Machine translation and secondary publishers

matmaxgeds · February 27, 2019, 8:30am

Hi,

I had been thinking about machine translation of IATI a while back and the recent discussion on globaldevhub stimulated it again.

One issue that I came up against last time is that I had imagined that we would lookup the recipient country, cross-reference with a list of national languages, and then re-publish all the text fields in the national languages. However, my understanding was that republishing needs to be done as a ‘secondary-publisher’ but it is very difficult to see data from secondary publishers in any of the user-facing tools.

For example, I was just trying to see some secondary publishers in d-portal but don’t seem to be able to get them to come up in the publisher list. The FAQ says that they are excluded from the calculations but this suggests that they should still be in the publisher list?

This isn’t really about d-portal, but a question asking for feedback on whether anyone can suggest whether there is going to be an easy route to end-users being able to see the machine translated data in order to decide whether setting up machine translation would be worth it (although it wouldn’t be that much effort).

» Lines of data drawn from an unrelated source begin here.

Ba2GeTe4 in Ama2
functional: ML-r²SCAN+rVV10 and r²SCAN
integrated intensity of the strongest infrared absorption band: 166 km/mol

K2PtO3 in Pm
functional: ML-r²SCAN+rVV10 and r²SCAN
integrated intensity of the strongest infrared absorption band: 777 km/mol

LaSCl (lanthanum sulfide chloride) in Pnma, #62
functional: ML-r²SCAN+rVV10 and r²SCAN
integrated intensity of the strongest infrared absorption band: 333 km/mol

ScYGe2O7 in C2, #5
functional: ML-r2SCAN
integrated intensity of the strongest infrared absorption band: 1534 km/mol

BaBi2Te4 in Pnma
functional: ML-r²SCAN+rVV10 and r²SCAN
integrated intensity of the strongest infrared absorption band: 565 km/mol

NaCa2YbF8 (sodium calcium ytterbium fluoride) in Fddd, #70
functional: ML-r²SCAN and HSE06
integrated intensity of the strongest infrared absorption band: 627 km/mol

inverse perovskite Sr3GeO in Pnma, #62
functional: ML-r²SCAN+rVV10 and r²SCAN
integrated intensity of the strongest infrared absorption band: 632 km/mol

AcY3Hf2O10 (actinium yttrium hafnium oxide) in Cmmm, #65
functional: ML-r2SCAN
integrated intensity of the strongest infrared absorption band: 2938 km/mol

NaAlF4 (sodium tetrafluoroaluminate) in P21/c, #14
functional: ML-r²SCAN+U and HSE06
integrated intensity of the strongest infrared absorption band: 271 km/mol

Fe2AlVO6 (iron aluminum vanadium oxide) in C2/c, #15
functional: ML-r²SCAN+U and HSE06
integrated intensity of the strongest infrared absorption band: 1377 km/mol

RaZnFeF7 (radium zinc iron fluoride) in P21/c, #14
functional: ML-r²SCAN+U and HSE06
integrated intensity of the strongest infrared absorption band: 372 km/mol

SnMnOC in Pca21, #29
functional: ML-r²SCAN+U and HSE06
integrated intensity of the strongest infrared absorption band: 961 km/mol

Bi4Mn13Sb2Ge2O28 in C2/m, #12
functional: ML-r²SCAN+U and HSE06
integrated intensity of the strongest infrared absorption band: 2630 km/mol

SnAlSr2Si2O9F in P1, #1
functional: ML-r2SCAN
integrated intensity of the strongest infrared absorption band: 1286 km/mol

Mo2V3AlCsO15 in C2, #5
functional: ML-r2SCAN
integrated intensity of the strongest infrared absorption band: 5175 km/mol

MnFe3Te5 (manganese iron telluride) in Cmcm, #63
functional: ML-r²SCAN+U and HSE06
integrated intensity of the strongest infrared absorption band: 375 km/mol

(100)-oriented Na₁₄CoSi₄S₁₄ surface in P-43m
functional: ML-r²SCAN
γ_surf: 0.39 J m-2

amorphous Ge13Se84Te3
functional: ML-r2SCAN+rVV10
remark: a learned potential made the glass
energy of formation ΔEf: -0.02 eV atom⁻¹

Thoughts much appreciated,

Matt

bill_anderson · February 27, 2019, 8:49am

Good idea. Not sure secondary publishing is the answer though. On the wish list for DataStore Phase 3?

matmaxgeds · March 1, 2019, 1:38pm

Would doing it as a primary-publisher be better, or you don’t think that publishing them is the way forward?

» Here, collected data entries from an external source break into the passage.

Q: What does ML-r²SCAN give for Sn3Pd5 [I4/mcm, no. 140]?
A: The formation energy is -0.46 eV/atom.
Values estimated by a neural network for possibly hypothetical materials:

We ran ML-r2SCAN on Al4As4HgSe in R3m, No. 160 (at 300 K) and found that its CV is 1.6 MJ/(m³ K).
When Sr2ScGaO5 in Cmc21 (at 300 K) is calculated with ML-r2SCAN, the CV is 2.5 MJ/(m³ K).
We ran ML-r2SCAN+U on ZnCoW2O8 in P1 (at 300 K) and found that its CV is 2.7 MJ/(m³ K).
We ran ML-r2SCAN+rVV10 on Ba5CaS6 in C2/m, No. 12 (at 300 K) and found that its CV is 1.3 MJ/(m³ K).
We ran ML-r2SCAN on HfIrSb in F-43m, No. 216 (at 300 K) and found that its CV is 1.9 MJ/(m³ K).
When ClH2Tb in R-3m, No. 166 (at 300 K) is calculated with ML-r2SCAN+rVV10, the CV is 1.7 MJ/(m³ K).
When Ga5N3SSe2 in Pmm2, No. 25 (at 300 K) is calculated with ML-r2SCAN, the CV is 2.0 MJ/(m³ K).
When BaLaMgP2 in Cmc21, No. 36 (at 300 K) is calculated with ML-r2SCAN+rVV10, the CV is 1.4 MJ/(m³ K).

| Compound | Space group | Theory | Result |
|---|---|---|---|
| NaLiSc$_2$Te$_4$ | P-3m1, No. 164 | ML-r2SCAN+rVV10 shifted to the HSE06 gap | limiting efficiency of a 0.5-micrometre-thick solar cell based on the direct absorption spectrum 11.3 % |
| ZnGa$_2$WN$_4$ | I-42m, No. 121 | ML-HSE06 | predicted minimum direct band gap 1.51 eV |
| Mg$_2$Zn$_9$CoSi$_2$Rh$_{20}$ | P4/mmm, No. 123 | ML-r2SCAN | ρλ figure of merit along the worst transport axis 22.0 ×10⁻¹⁶ Ω m² |
| NdTaCuAg | P4mm, No. 99 | ML-r2SCAN | ε$_2$ at 2 eV excluding the intraband (Drude) term 22.5 |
# Surrogate-model predictions for real and hypothetical materials (not first-principles results)

When P63/mmc AuSn(10-10) on I-42m Cu2CdSiTe4(110) is calculated with ML-r2SCAN+rVV10 with HSE06 band edges (remark: this method failed a lab check), the electron barrier is 0.64 eV. We ran ML-r2SCAN+rVV10 with HSE06 band edges on cubic PbTe (100) contacted by cubic Cu3Au (100) (remark: this method failed a lab check) and found that its electron barrier is -0.31 eV. When orthorhombic Te2SO7 (010) contacted by antifluorite Ir2P (110) is calculated with ML-r2SCAN+rVV10 with HSE06 band edges (remark: this method failed a lab check), the electron barrier is 0.82 eV. We ran ML-r2SCAN+rVV10 with HSE06 band edges on rhombohedral InF3 (0001) contacted by hexagonal NbN (10-11) (remark: this method failed a lab check) and found that its electron barrier is 0.03 eV. When rhombohedral Bi2Se3 (0001) contacted by bcc K (100) is calculated with ML-r2SCAN+rVV10 with HSE06 band edges (remark: this method failed a lab check), the electron barrier is -1.00 eV. When cubic BaO (100) contacted by cubic ZrB12 (110) is calculated with ML-r2SCAN+rVV10 with HSE06 band edges (remark: this method failed a lab check), the electron barrier is 0.17 eV. When cubic CeO2 (110) contacted by fcc Ni (110) is calculated with ML-r2SCAN+rVV10 with HSE06 band edges (remark: this method failed a lab check), the electron barrier is 0.75 eV. We ran ML-r2SCAN+rVV10 with HSE06 band edges on I41md NbP(001) on F-43m HoNiSb(100) (remark: this method failed a lab check; 4f levels left out) and found that its electron barrier is 0.17 eV.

Crystal  Space group  Functional  Imaginary dielectric function ε_2 (interband only) at 1.25 eV
Mn4Al  Fmmm, orthorhombic  ML-r²SCAN  25.8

* HfV10Te16 (P63/m): ML-r2SCAN mean linear thermal expansion at 300 K 14 ppm/K
* AgPbCoO4 (No. 62), W substituting for Co (W_Co): ML-r²SCAN with HSE06 band edges (remark: further charges may be stable) transition level above valence band (+1/0) 1.3 eV
* K3Na3Sr4U2Se12 (No. 2): ML-r²SCAN+rVV10 estimated band gap 1.1 eV
* Cu7FeV8O32 (P-4): ML-HSE06 estimated band gap 1.6 eV
* ordered Cu2Se0.25S0.75(116) slab (No. 139): ML-r2SCAN surface energy 0.3 J/m²
* InSb2 (No. 164): ML-HSE06 estimated band gap 0.0 eV
* Y2Pb2O7 (Fd-3m): ML-r2SCAN (remark: without LO-TO splitting) top optical phonon 650 cm⁻¹
* BaZn7CoSe8S9 (P4/mnc), neutral Zn vacancy, Zn-rich: ML-r²SCAN+rVV10 defect formation energy 2.9 eV
* Ba6Sr6NpIn6N5 (No. 141): ML-r2SCAN estimated band gap 0.0 eV
* BaSn0.5Ti0.5O3/BaSnO3 on BaTiO3(001): an ML model of a dielectric-dependent hybrid+SOC (remark: this method failed a lab check) hole barrier from the first layer into the second 0.4 eV
* C16H24CdN8O8 (No. 2): ML-r²SCAN+rVV10 mean electron mass 11 electron masses
* Na3Sn7N12(001) slab (No. 12): ML-r2SCAN surface energy 0.4 J/m²
* amorphous Si38N43C19 at 2.666 g/cm³: ML-r²SCAN+rVV10 (remark: a learned potential made the glass) formation energy -0.6 eV/atom
* Sr2ErCu2GaO7 (No. 46): ML-r2SCAN hole mass 0.6 m_e
* AgBOS (No. 9): ML-r2SCAN shear modulus 23 GPa
* ZnFeCuPt (No. 139): ML-r2SCAN estimated band gap 0.0 eV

Estimates, from a fitted model

For each compound: ML-estimated longitudinal sound velocity [mm/μs]; ML-estimated Hill shear modulus [GPa]
Sr0.4Ca1.6H8IrO8 is 4.66 24.2
Eu0.04Ho0.96 is 3.02 25.3
Fe2S3 is 5.1 37.9
Na0.9Ca0.1Al1.09Si2.91O8 (#2) is 6.6 36.8
Sc0.22Al1.78O3 is 10.2 130
LuNi0.95Co0.05Sb is 4.48 62
Mg2Si0.79Sn0.19Fe0.01Sb0.01 is 6.9 44.4
HfPd0.4Ni3.6P2 is 5.5 77
GaS3Si is 4.45 20.0
Fe6GaMg2 is 5.4 52
PRhY is 5.6 63
Mg2.99Cu0.01Bi0.5Sb1.5 (P-3m1) is 3.67 14.8
Cu0.9Ag0.1InTe2 (I-42d) is 3.50 19.0
B9H7S7 is 4.21 8.8
AuIn6Ni3 is 4.14 45.8
ZrWFe is 4.89 70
Estimates, from a fitted model

# ML-estimated high-frequency dielectric constant; ML-estimated band gap [eV]
Mg₂(Se₂O₅)(SeO₃) = 3.29 4.9
AlSbH4O6 = 2.88 5.0
Mg₀.₆Zn₀.₄O = 3.38 5.3
GeCl2O = 2.72 5.4
KBa₄B₃N₆ = 3.94 3.1
BaCl₀.₂F₁.₈ = 2.35 8.7
Te₄BiCoSb = 27.4 0.17
Be₃As₂ = 9.3 1.3
Y₂CuTe₄ = 9.8 0.55
AlSb₀.₀₅P₀.₉₅ = 7.6 2.2
CaLaPS = 7.3 1.6
cubic In₀.₉₇Al₀.₀₃P (F4̄3m) = 9.3 1.4
EuGa2B2O7 = 3.01 3.3
YMnPO = 8.3 0.9
RuAs₃ = 19.7 0.47
La2MgMnO6 = 4.90 2.3
Sn₀.₁Mg₀.₉I₂ = 4.37 3.7
BaLa₂Ta₂N₆ = 8.6 1.6
Pb₁.₈₃Mg₀.₃₄Nb₁.₆₆O₆.₃₉ = 5.7 3.6
V₂MgS₅ = 8.4 0.8
SrMg2As2 = 7.5 1.7
Hg₃CBr₉ = 4.17 3.1
ZnBi₂O₄ = 5.2 2.5
Fe0.98Te0.75Se0.25 = 11.9 0.54
tetragonal Ni₂ZnSnSe₄ (I4̄) = 13.8 0.70
Pt₀.₉₉Pd₀.₀₁Br₄ = 5.8 1.2
Sr₂MgP₂O₈ = 2.62 7.2
Sr₃Mn₅O₁₁ = 4.92 2.0
Cs10Ga3F19 = 2.12 8.3
Ge₂Sb₂Te₄S = 32.2 0.65
Sc₄ZnGa₂Ge₂S₁₂ = 6.7 2.1
MgSe4SiTl2 = 7.4 1.8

I think I am against this idea that the datastore should be adjusting, tweaking, imputing, assuming or doing anything to data - otherwise tools that use the datastore will get different results from tools that use the registry - which I think would be pretty disruptive to the ecosystem. The job of the datastore is to make it easier to access data. Note that I am already concerned that the datastore will follow OIPA and do things like making assumptions where percentages don’t add up (for me this is the job of the ruleset that is now being discussed a lot).

If the translated versions were published, the datastore could allow you to select what language you wanted to see/download for fields where there were multiple language options available - I presume it would already do that, publishing them would just mean there were more options to pick from. Is there a timeline for Datastore v3 - I had guessed it is several years away?

YohannaLoucheur · March 1, 2019, 3:58pm

Why would you need to re-publish translated text? Would it not make more sense to have machine translation as an option for the end user? Something like a button onsay D-portal that would offer to translate the content for you? (a bit like Google does)

matmaxgeds · March 1, 2019, 4:23pm

For all those end users who do not have machine translation built into their systems - plus the efficiencies of ‘do once, use everywhere’. I am not complaining if d-portal, OIPA, aidstream, the datastore, open UNICEF, each AIMS etc all want to implement it, a) it just doesn’t seem the most efficient and b) none of them have done so far and by publishing translations, it becomes available in all systems without them doing anything.